On the call, Hollub noted the company's proprietary service modeling and well completion designs as responsible for the outperformance. One advanced technique is called enhanced oil recovery, or EOR, which uses carbon dioxide injection into wells. The CO2 displaces the oil and gas trapped in the porous rock, then gets trapped in the rock itself, taking carbon out of the atmosphere while boosting production and well efficiency. Occidental has been using EOR since the 1980s, and already has lots of carbon infrastructure, such as injection wells, pipelines, and CO2 storage.

This brings us to the final reason for Buffett's enthusiasm for Occidental.

3. Carbon capture tech

Since Occidental already has a lot of experience using CO2 injection in its operations, it's in a great position to invest in new carbon capture technology. Previously, Occidental either sourced C02 from others or recovered it from this own operations. But if it can capture carbon dioxide from heavy-emitting third-party operations, it's a win-win.

Management is looking to seize the opportunity, with seed investments in several carbon-removal and recycling technologies. This year, Occidental will begin construction on its first direct-air capture (DAC) plant in Texas. Occidental has also bought 400 acres of land for several carbon sequestration hubs.

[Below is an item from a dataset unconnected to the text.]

"MP2": 0.982, "CCSD(T)": 0.982, "ZBL": 1.028, "Kr–C": 0.962, "Molière": 1.022}, "formulas'_errors_in_%_of_r²SCAN's_distance": {"ZBL": 4.9, "Kr–C": -1.8, "Molière": 4.3}, "of_the_methods_but_Hartree–Fock": {"spread_in_%_of_r²SCAN's_distance": 0.5, "against_ZBL": "all stop the atoms closer together"}}, {"energy_eV": 1000, "distance_Å": {"r²SCAN": 0.741, "LDA": 0.739, "PBE0": 0.741, "ωB97M-V": 0.741, "Hartree–Fock": 0.742, "ZBL": 0.769, "Kr–C": 0.727, "Molière": 0.787}, "formulas'_errors_in_%_of_r²SCAN's_distance": {"ZBL": 3.8, "Kr–C": -1.9, "Molière": 6.2}, "of_the_methods_but_Hartree–Fock": {"spread_in_%_of_r²SCAN's_distance": 0.2, "against_ZBL": "all stop the atoms closer together"}}, {"energy_eV": 3000, "distance_Å": {"r²SCAN": 0.545, "LDA": 0.545, "PBE0": 0.545, "ωB97M-V": 0.545, "Hartree–Fock": 0.546, "ZBL": 0.567, "Kr–C": 0.538, "Molière": 0.586}, "formulas'_errors_in_%_of_r²SCAN's_distance": {"ZBL": 3.9, "Kr–C": -1.3, "Molière": 7.5}, "of_the_methods_but_Hartree–Fock": {"spread_in_%_of_r²SCAN's_distance": 0.1, "against_ZBL": "all stop the atoms closer together"}}]}, "momentum_transfer_cross_section": {"about": "The classical scattering integral of 1 − cos θ over the impact area, at that energy in the centre-of-mass frame, by our own quadrature. A calculated curve counts only where it's positive, so the pair's attraction is left out. The nuclear stopping is the energy that the moving atom loses to one at rest, integrated over the impact area, and so is that area times half its loss in a head-on collision. It's for the elements' mean masses, and leaves out electronic stopping.", "values": [{"energy_eV": 100, "area_Å²": {"r²SCAN": 5.44, "LDA": 5.36, "PBE0": 5.44, "ωB97M-V": 5.45, "MP2": 5.45, "CCSD(T)": 5.48, "ZBL": 6.09, "Kr–C": 5.07, "Molière": 5.44}, "formulas'_errors_in_%_of_r²SCAN's_area": {"ZBL": 12.1, "Kr–C": -6.8, "Molière": 0.1}, "nuclear_stopping": {"Cd on Os": {"energy_in_the_laboratory_eV": 159, "eV_Å²": {"r²SCAN": 404.0, "ZBL": 453.0}}, "Os on Cd": {"energy_in_the_laboratory_eV": 269, "eV_Å²": {"r²SCAN": 683.0, "ZBL": 766.0}}}}, {"energy_eV": 300, "area_Å²": {"r²SCAN": 3.52, "LDA": 3.5, "PBE0": 3.52, "ωB97M-V": 3.52, "MP2": 3.53, "CCSD(T)": 3.54, "ZBL": 3.87, "Kr–C": 3.37, "Molière": 3.74}, "formulas'_errors_in_%_of_r²SCAN's_area": {"ZBL": 10.0, "Kr–C": -4.4, "Molière": 6.2}, "nuclear_stopping": {"Cd on Os": {"energy_in_the_laboratory_eV": 477, "eV_Å²": {"r²SCAN": 785.0, "ZBL": 864.0}}, "Os on Cd": {"energy_in_the_laboratory_eV": 808, "eV_Å²": {"r²SCAN": 1330.0, "ZBL": 1460.0}}}}, {"energy_eV": 1000, "area_Å²": {"r²SCAN": 2.05, "LDA": 2.05, "PBE0": 2.05, "ωB97M-V": 2.05, "ZBL": 2.23, "Kr–C": 1.99, "Molière": 2.3}, "formulas'_errors_in_%_of_r²SCAN's_area": {"ZBL": 8.5, "Kr–C": -3.3, "Molière": 11.9}, "nuclear_stopping": {"Cd on Os": {"energy_in_the_laboratory_eV": 1591, "eV_Å²": {"r²SCAN": 1530.0, "ZBL": 1660.0}}, "Os on Cd": {"energy_in_the_laboratory_eV": 2692, "eV_Å²": {"r²SCAN": 2580.0, "ZBL": 2800.0}}}}, {"energy_eV": 3000, "area_Å²": {"r²SCAN": 1.17, "LDA": 1.16, "PBE0": 1.17, "ωB97M-V": 1.17, "ZBL": 1.25, "Kr–C": 1.13, "Molière": 1.34}, "formulas'_errors_in_%_of_r²SCAN's_area": {"ZBL": 7.5, "Kr–C": -3.2, "Molière": 14.7}, "nuclear_stopping": {"Cd on Os": {"energy_in_the_laboratory_eV": 4773, "eV_Å²": {"r²SCAN": 2600.0, "ZBL": 2790.0}}, "Os on Cd": {"energy_in_the_laboratory_eV": 8077, "eV_Å²": {"r²SCAN": 4400.0, "ZBL": 4730.0}}}}]}, "electronic_states": {"about": "In r²SCAN. The screening is the energy as a share of the bare nuclei's repulsion. The spin is the excess of electrons with one spin over those with the other, or 2S. Where S² is well over S(S + 1), the determinant mixes several spin states, and its spin needn't be the true ground state's. Other methods' spins are given where their lowest configuration's differs. A dipole is positive if the second atom's end is. The next configuration's energy is over the lowest's, and is given only where one that was run lies within 1 eV, other than by the coupling of its spins alone.", "values": [{"distance_Å": 0.4, "screening": 0.0617, "electrons": "43 σ, 50 π, 24 δ, 7 φ", "spin": 4, "S²": 6.01, "highest_filled_level_eV": -3.93, "dipole_D": -0.02, "next_configuration_eV": 0.33, "starts_tried": 20}, {"distance_Å": 0.45, "screening": 0.048, "electrons": "43 σ, 52 π, 24 δ, 5 φ", "spin": 2, "S²": 2.01, "highest_filled_level_eV": -4.83, "dipole_D": 1.62, "next_configuration_eV": 0.19, "starts_tried": 19}, {"distance_Å": 0.5, "screening": 0.038, "electrons": "44 σ, 52 π, 24 δ, 4 φ", "spin": 0, "S²": 0.8, "highest_filled_level_eV": -5.39, "dipole_D": 1.14, "starts_tried": 13}, {"distance_Å": 0.6, "screening": 0.0249, "electrons": "44 σ, 52 π, 24 δ, 4 φ",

As those projects come online, Occidental stands to collect revenue as well as carbon dioxide removal credits, which it can resell to other industries. The company plans to spend between $200 million and $600 million on carbon sequestration projects this year out of a roughly $5.8 billion 2023 capital budget program.

That's enough investment to potentially be a serious player in carbon sequestration tech in the coming decades. Yet the company has enough scale in traditional oil and gas that the investment won't cost too much relative to its overall size and really dent current profitability that much.

Occidental has current and future upside

We all know Warren Buffett as a value investor, and Occidental certainly looks cheap today at a 5 P/E ratio. However, Buffett has also said that if one weren't ready to own a stock for 10 years, one shouldn't think about owning it for 10 minutes.

While Occidental's stock looks cheap today, its deep inventory of quick-return projects and high-productivity technology bodes well for the next 10 years. Meanwhile, Occidental's capacity and ability to invest in low-carbon technologies points to an additional act beyond that.

With Occidental attractive on present, near-future, and far-off-future terms, it's no wonder the company may become part of Berkshire one day.